Declining to consider effect of PRC law on the arbitration agreement
The Court of Appeal found that the invalidating effect of PRC law on the arbitration agreement was not a relevant consideration in determining the proper law of the arbitration agreement, given that there was no evidence that the parties were at least aware of the impact that the choice of PRC law could have on the validity of the arbitration agreement (at ). This holding warrants scrutiny for two reasons.
First, this approach appears contrary to the approach adopted in English law. In Sulamérica, the English Court of Appeal held that the Sulamérica Presumption may be displaced by two factors: first, the choice of a seat of arbitration that points away from the main contract’s choice of law (at ); and second, the consequences that follow from the main contract’s choice of law – specifically, where the proper law of the underlying contract would undermine the parties’ clear intention to arbitrate, the Sulamérica Presumption will be rebutted (at ). This approach has been endorsed by the Singapore High Court in BCY (at ).

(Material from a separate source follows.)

Q: What does r2SCAN give for the (001) FeZr₂Sc surface (Pnma) (8.5 Å thick)?
A: The surface energy is 1.72 J/m².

DFT (LDA) predicts that Ta2TiC3 (P-3m1) has a density of states within about 0.4 eV of the Fermi level of 0.319 states/eV per atom.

While the Court of Appeal suggests that if there had been evidence of the parties’ awareness of the effect of PRC law on the arbitration agreement, then it would have been possible for the Court to take into account the potential invalidating effect of PRC law, this still appears to be a departure from the approach in Sulamérica and BCY. The courts in both of these decisions did not appear to require such evidence when opining on the effect of the consequences flowing from the main contract’s choice of law on the parties’ implied choice of proper law of the arbitration agreement.

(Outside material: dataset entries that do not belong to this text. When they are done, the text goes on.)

DFT results

formula & space group & case & method & remark & result \\
\hline
SiMe3(OMe) adsorbed on bare RuAl(110) & - & coverage 1.00 per nm², reacted: split into SiC3H9O (on Al and Ru) and CH3 (on Al and Ru), 1 C-O bond opened & r2SCAN+rVV10 & this method missed its lab check; other products may be lower & reactive adsorption energy from the gas (negative if exothermic) -2.47 eV \\
CF$_{3}$C(O)CC(O)CF(O)O* → CF$_{3}$C(O)CC(O)CFO* + O* on Cu(111) & - & - & r2SCAN+rVV10//rev-vdW-DF2 & the same calculation in rev-vdW-DF2 missed its lab check & activation energy from the adsorbed reactant 0.56 eV \\
clean (100)-oriented TiN surface & - & reaction pyridine → C5H4N* + H* (by C-H scission, on the surface's metal atoms), 1.16 nm² supercell & RPBE//r2SCAN+rVV10 & r2SCAN+rVV10 missed its lab check on barriers; its electronic state is in doubt & reaction barrier from the adsorbed state 0.64 eV; transition-state energy relative to the separated reactants 1.13 eV \\
precursor complex for gas-phase formation of Mo(HCOO)(OH)Cl$_{2}$ by addition of MoO$_{2}$Cl$_{2}$ and HCHO & - & spin singlet & PBE0-D3(BJ)//ωB97X-D3(BJ) & not checked against measurements & 298 K enthalpy referenced to the isolated reactants -28.9 kJ mol⁻¹ \\
CCCC* → CCC* + C* on Ru/Si-terminated RuSi(110) (CsCl structure) & - & - & r2SCAN+rVV10//rev-vdW-DF2 & the same calculation in rev-vdW-DF2 missed its lab check; the surface itself rearranges & activation energy from the adsorbed reactant 1.58 eV \\
tungsten oxide WO$_{3}$ & #14 & In on the W site & r2SCAN with HSE06 band edges & the host's gap is unsure; the carriers probably lie mostly on the host's atoms & (+/0) donor level above the valence band 1.31 eV; (+/0) donor level below the conduction band 1.79 eV \\
adsorbed TiCl$_{2}$ on Si–Ti-terminated C54-TiSi$_{2}$(131) (lattice constants ordered a < b < c) & - & - & rev-vdW-DF2 & - & d$_{min}$(Ti–Si), adsorbate Ti to surface Si 2.52 Å; minimum Ti-Ti bond length between adsorbate and surface 2.95 Å; d$_{min}$(Cl–Ti), adsorbate Cl to surface Ti 2.44 Å; Ti–Cl bond length in the adsorbate 2.36 Å \\
gas-phase dissociative electron attachment e⁻ + Si(OMe)3(StBu) → Si(OMe)2(StBu)⁻ + OCH3 & - & - & r2SCAN-D4//ωB97X-D3(BJ) & not checked against measurements & thermodynamic threshold (T = 0 K) 3.26 eV \\
Mo-substitutional Ni in freestanding ML 2H-MoSe$_{2}$ & - & - & rev-vdW-DF2 & - & lowest-energy charge state for a mid-gap Fermi level 0.00 e \\
polar orthorhombic (Pca21) Hf0.5Zr0.5O2 with Y on 6.25% of the cation sites and Ta on 6.25% of the cation sites & - & stress-free, one quasi-random Hf14Zr14Y2Ta2O64 cell & r2SCAN+rVV10 & - & effective coordination number around Y 6.8; average bond length of Y 2.258 Å; effective coordination number around Hf 6.7; average bond length of Hf 2.133 Å; effective coordination number around Zr 6.7; average bond length of Zr 2.146 Å \\
intermetallic Al$_{5}$Mo & #167 & Mo-on-Al antisite, Al 18e site & r2SCAN + dilute-defect thermodynamics & not checked against measurements & effective defect formation energy in the stoichiometric compound at low temperature 2.39 eV \\
amorphous SiO$_{2}$ containing one OH for every six silicon atoms (simulated as Si$_{36}$O$_{75}$H$_{6}$) & - & reaction Si-OH + H2O → Si-OH + H2O of one molecule with one Si-OH bond, at one 1.61 Å bond picked as typical, with the attacked Si bonded to 4 O, and the leaving O to 1 H and 1 Si at an angle of 127° to the bond, in the product & r2SCAN+rVV10 & the glass is a bond-switching model & net Bader charge of the silicon atom under attack 3.26 e; net atomic charge of the molecule's O from Bader analysis -1.48 e \\
the gas-phase dissociative electron attachment e⁻ + ReOF4 → ReF4 + O⁻ & - & - & PBE0-D3(BJ)//ωB97X-D3(BJ) & not checked against measurements & thermodynamic threshold (T = 0 K) 4.75 eV \\
gas-phase ligand-exchange TS for GeH$_{4}$ + SiH$_{3}$N(CH$_{3}$)$_{2}$ → GeH$_{3}$N(CH$_{3}$)$_{2}$ + SiH$_{4}$ & - & singlet PES & ωB97X-D3(BJ) & - & modulus of the imaginary frequency ω‡ 339 1/cm; r(Ge–Si) for the extra bond linking the two reactants 2.92 Å; Ge–Si Mayer BO (additional inter-reactant bond) 0.15; net Hirshfeld charge on the first reactant moiety -0.07 e \\
wurtzite GaN with Sc on 16.7% of the cation sites, with the dopants filling adjacent basal planes in turn & - & stress-free, Ga40Sc8N48 cell & r2SCAN+rVV10 & - & mass per unit volume 5.604 g cm⁻³; effective polar phonon wavenumber perpendicular to c 545 1/cm; effective IR-active phonon frequency for E ∥ c 519 1/cm \\
perovskite-type SrTiO$_{3}$ in which zinc replaces 1 of the strontium atoms in 8 formula units & - & stress-free, space group Amm2, pseudocubic axes a ≤ b ≤ c & PBEsol on r2SCAN+rVV10 geometries & not checked against measurements & ⟨Z*$_{aa}$⟩ of Ti 7.01 e; mean titanium dynamical effective charge along the b axis 6.21 e; ⟨Z*$_{cc}$⟩ of Ti 6.21 e; ⟨Z*$_{aa}$⟩ of O -3.16 e; mean oxygen dynamical effective charge along the b axis -2.92 e; ⟨Z*$_{cc}$⟩ of O -2.92 e \\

Second, the Court of Appeal’s approach appears problematic as a matter of principle. The requirement that parties must be shown to have considered, or at least be aware, of the invalidating effect of a particular choice of law on the arbitration agreement appears to be inconsistent with the fundamental consideration underlying the finding that the potential invalidating effect of a main contract’s choice of law can displace the Sulamérica Presumption. This consideration is that in a situation where parties have clearly evinced an intention to refer disputes to arbitration, parties should not be taken to have impliedly chosen for the arbitration agreement to be governed by a system of law that invalidates the arbitration agreement and nullifies their intention to arbitrate. Hence, when parties have evinced a clear intention to arbitrate in the form of an operative arbitration agreement that is capable of being performed, specific evidence of the parties’ contemplation of the potential invalidating effect of the main contract’s choice of law is arguably unnecessary.

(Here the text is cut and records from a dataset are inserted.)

Calculated properties

| formula | space group | functional | result |
|---|---|---|---|
| C₁₆H₁₄Br₂CuN₂O₄ | C2/c | r2SCAN+rVV10 | m(N) 0.04 Bohr magnetons; m(Cu) 0.62 Bohr magnetons |
| LaNiPt₄ | P6/mmm | r2SCAN | m(Ni) 0.41 Bohr magnetons |
| Cr₃V(PO₄)₆ | P1 | r2SCAN+U | m(V) 0.05 Bohr magnetons |
| Cs₂NiPu₃O₁₂ | P1̄ | r2SCAN+U | m(Ni) 1.64 Bohr magnetons |
| Na₄ZnMnO₆ | C2 | r2SCAN+U | m(Zn) 0.20 Bohr magnetons; m(Mn) 2.56 Bohr magnetons |
| Fe₁₃Ge₃ | Pm3̄m | r2SCAN | m(Ge) -0.07 Bohr magnetons |
| C₁₆H₂₆Cl₂CoN₂O₂ | P1̄ | r2SCAN+rVV10 | m(Co) 2.54 Bohr magnetons; m(Cl) 0.04 Bohr magnetons |
| VFe3 | Fm-3m | r2SCAN | m(V) -1.65 Bohr magnetons |
| NaPu₂Cl₆ | P4₂/mnm | r2SCAN+rVV10 | m(Pu) 5.11 Bohr magnetons |
| Zr₅Ga₂Si | I4/mcm | r2SCAN | m(Ga) -0.03 Bohr magnetons; m(Si) -0.07 Bohr magnetons |
| Ni₂Pd₃Pt₃ | Immm | r2SCAN | m(Ni) 1.10 Bohr magnetons |
| Ce₆CrSi₂S₁₄ | P1 | r2SCAN | m(Cr) 3.30 Bohr magnetons |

As such, assuming that PRC law will invalidate the present arbitration agreement, the Court of Appeal arguably should not have concluded that PRC law was the implied proper law of the arbitration agreement, given that the Sulamérica Presumption has been rebutted. The Court ought to have gone on to consider the third stage of the three-stage analysis. While this stage would likely yield the same substantive outcome (i.e., that PRC law is the proper law of the arbitration agreement), the Court should have embarked on this inquiry to preserve analytical clarity between the second and third stages of the three-stage analysis.
The Court of Appeal’s decision in BNA is a landmark judgment in many ways, with the apex court settling conflicting strands of authorities regarding the application of the three-stage analysis, and clarifiying a key point of interpretation that might have otherwise continued to promote uncertainty in the Singapore arbitration scene. However, as regards the other findings that the Court of Appeal declined to make, it remains to be seen if future corams of the apex court would reconsider the approach taken in BNA, if such an opportunity so arises.